At first, it was a challenge to wrangle speakers to attend an unknown inaugural youth event, but with the help of Genius 100 Vision organizers, several agreed to arrive a few days earlier to appear at the Forum. Elan Divon, co-founder of Genius 100 Visions, and his team did an incredible job getting speakers such as Sir Ken Robinson to attend the forum, says Judy Tanenbaum, the Legacy Project's Co-Chair. "Once Ken was on board, it was easy to convince others to follow suit.”

Robinson's keynote address expanded upon the need for everyone to leverage their unique skills to better civilization. "How many people have ever lived on this planet," he asks. No one knows, but estimates range between 80-125 billion. "Every one of us is uniquely unrepeatable." Together we have a tremendous repository of what we can apply it towards, he says. "Catastrophes benefit nobody. Catastrophic companies benefit nobody," says Robinson. "Right now we are pushing ourselves in the wrong direction" but "I think we are up to the challenge."

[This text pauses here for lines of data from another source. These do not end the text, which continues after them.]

compound & functional & remark & interfacial work of separation [J m⁻²] \\
\hline
rhombohedral Ni$_3$S$_2$ (10$\bar{1}$1) grown on hexagonal AuSn (10$\bar{1}$1) & ML-r²SCAN+rVV10 & this method failed a lab check & 1.4 \\
Fm-3m SrS(100) on P63/mmc WSe2(0001) & ML-r²SCAN+rVV10 & this method failed a lab check & 0.3 \\
hexagonal C (0001) grown on fcc Pb (111) & ML-r²SCAN+rVV10 & this method failed a lab check & 0.4 \\
Im-3m Na(100) on P-3m1 HfSe2(0001) & ML-r²SCAN+rVV10 & this method failed a lab check & 0.9 \\
F-43m NdPdBi(110) on F-43m AlSb(111)B & ML-r²SCAN+rVV10 & this method failed a lab check & 1.6 \\
P6/mmm TaB2(10-11) on Pmn21 Cu2MgSiS4(010) & ML-r²SCAN+rVV10 & this method failed a lab check & 0.9 \\
fcc Ni (100) grown on rhombohedral CdCN$_2$ (01$\bar{1}$2) & ML-r²SCAN+rVV10 & this method failed a lab check & 1.5 \\
B2 TiRe (110) grown on wurtz-kesterite Ag$_2$ZnSiS$_4$ (010) & ML-r²SCAN+rVV10 & this method failed a lab check & 2.2 \\
orthorhombic SiS$_2$ (010) grown on cubic BAs (110), coincidence cell 3 & ML-r²SCAN+rVV10 & this method failed a lab check & 0.2 \\
trigonal Te (10$\bar{1}$0) grown on tetragonal CaO$_2$ (001) & ML-r²SCAN+rVV10 & this method failed a lab check & 0.3 \\
Mn5Si3-type Y$_5$Si$_3$ (10$\bar{1}$0) grown on cubic YP (100) & ML-r²SCAN+rVV10 & this method failed a lab check & 1.7 \\
hexagonal CaAgP (10$\bar{1}$0) grown on tetragonal GeO$_2$ (100) & ML-r²SCAN+rVV10 & this method failed a lab check & 1.3 \\
orthorhombic MgGeN$_2$ (100) grown on orthorhombic InBr (010) & ML-r²SCAN+rVV10 & this method failed a lab check & 0.9 \\
C2/m NbSb2(20-1) on P-4m2 AlGaAs2(001) [zincblende (100)] & ML-r²SCAN+rVV10 & this method failed a lab check & 0.8 \\
tetragonal WSi$_2$ (001) grown on cubic ScAuSn (100) & ML-r²SCAN+rVV10 & this method failed a lab check & 2.3 \\
trigonal GaPO$_4$ (10$\bar{1}$0) grown on cubic LuS (100) & ML-r²SCAN+rVV10 & this method failed a lab check & 1.7 \\
tetragonal CdSnP$_2$ (110) grown on tetragonal CuInS$_2$ (110) & ML-r²SCAN+rVV10 & this method failed a lab check & 1.4 \\
scheelite-type CaZnF$_4$ (001) grown on rhombohedral InSe (0001) & ML-r²SCAN+rVV10 & this method failed a lab check & 0.2 \\
orthorhombic Rb$_2$Se$_3$ (110) grown on rock-salt LiI (100) & ML-r²SCAN+rVV10 & this method failed a lab check & 0.2 \\
trigonal ZrSe$_2$ (0001) grown on L21 Co$_2$FeAl (111) & ML-r²SCAN+rVV10 & this method failed a lab check & 1.8 \\
hexagonal Ti (0001) grown on rhombohedral KErS$_2$ (10$\bar{1}$4) & ML-r²SCAN+rVV10 & this method failed a lab check & 1.4 \\
P-3m1 MgBr2(0001) on Pbcm CaNb2O4(010) & ML-r²SCAN+rVV10 & this method failed a lab check & 0.4 \\
orthorhombic PbZrO$_3$ (001) grown on rhombohedral Sb (0001) & ML-r²SCAN+rVV10 & this method failed a lab check & 0.5 \\
orthorhombic AuSn$_4$ (010) grown on hexagonal Cr$_2$AlC (0001) & ML-r²SCAN+rVV10 & this method failed a lab check & 3.1 \\
I4/mmm BaO2(001) on Pca21 HfO2(110) & ML-r²SCAN+rVV10 & this method failed a lab check & 1.2 \\
fcc Au (100) grown on tetragonal La$_2$O$_2$Te (101) & ML-r²SCAN+rVV10 & this method failed a lab check & 0.9 \\
orthorhombic Nb$_2$B$_3$ (010) grown on pyrite-type RuSe$_2$ (100) & ML-r²SCAN+rVV10 & this method failed a lab check & 2.9 \\
tetragonal BaTiO$_3$ (100) grown on cubic GaSb (110) & ML-r²SCAN+rVV10 & this method failed a lab check & 0.5 \\
half-Heusler YNiSb (110) grown on trigonal Ti$_2$O (01$\bar{1}$1) & ML-r²SCAN+rVV10 & this method failed a lab check & 2.3 \\
P6/mmm YSi2(10-11) on Fm-3m Cu(100), fit 2 & ML-r²SCAN+rVV10 & this method failed a lab check & 2.5 \\
R-3m Bi2Te2S(0001) on Cmc21 Bi2SiO5(110) & ML-r²SCAN+rVV10 & this method failed a lab check & 0.3 \\
monoclinic ZrSe$_3$ (001) grown on orthorhombic SrBi$_2$Ta$_2$O$_9$ (100) & ML-r²SCAN+rVV10 & this method failed a lab check & 0.3 \\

The Forum also featured speeches from leaders such as NASA's longest serving administrator Daniel Goldin, Quebec's Minister of Economy, Science and Innovation Dominique Anglade and teen innovator Marin Schultz who developed a prosthetic arm that can be moved via remote sensor activity.

While attendees benefited from the inspirational presentations, the broader event served as an opportunity for corporations to align with youth-focused social advocacy. Air Canada, for instance, provided transportation for 22 First Nations students and Best Western hotels hosted the students.

Hebrew University's sponsorship, to that end, helps the school pivot away from traditional fund-raising activities. The group has found it challenging to land money from donors who view it solely as a Jewish organization. However, "Einstein is universally beloved," says Murray Palay of Canadian Friends of the Hebrew University of Jerusalem (CFHU). He is one of the top three most recognized icons in China. [Hebrew University is like a holding company with various regional associations supporting the main parent company.]

Looking forward, the platform will keep the momentum by expanding beyond Montreal to reach students around the world. "If one does well, others will pick it up and share with everyone else," says CFHU's Monette Malewski.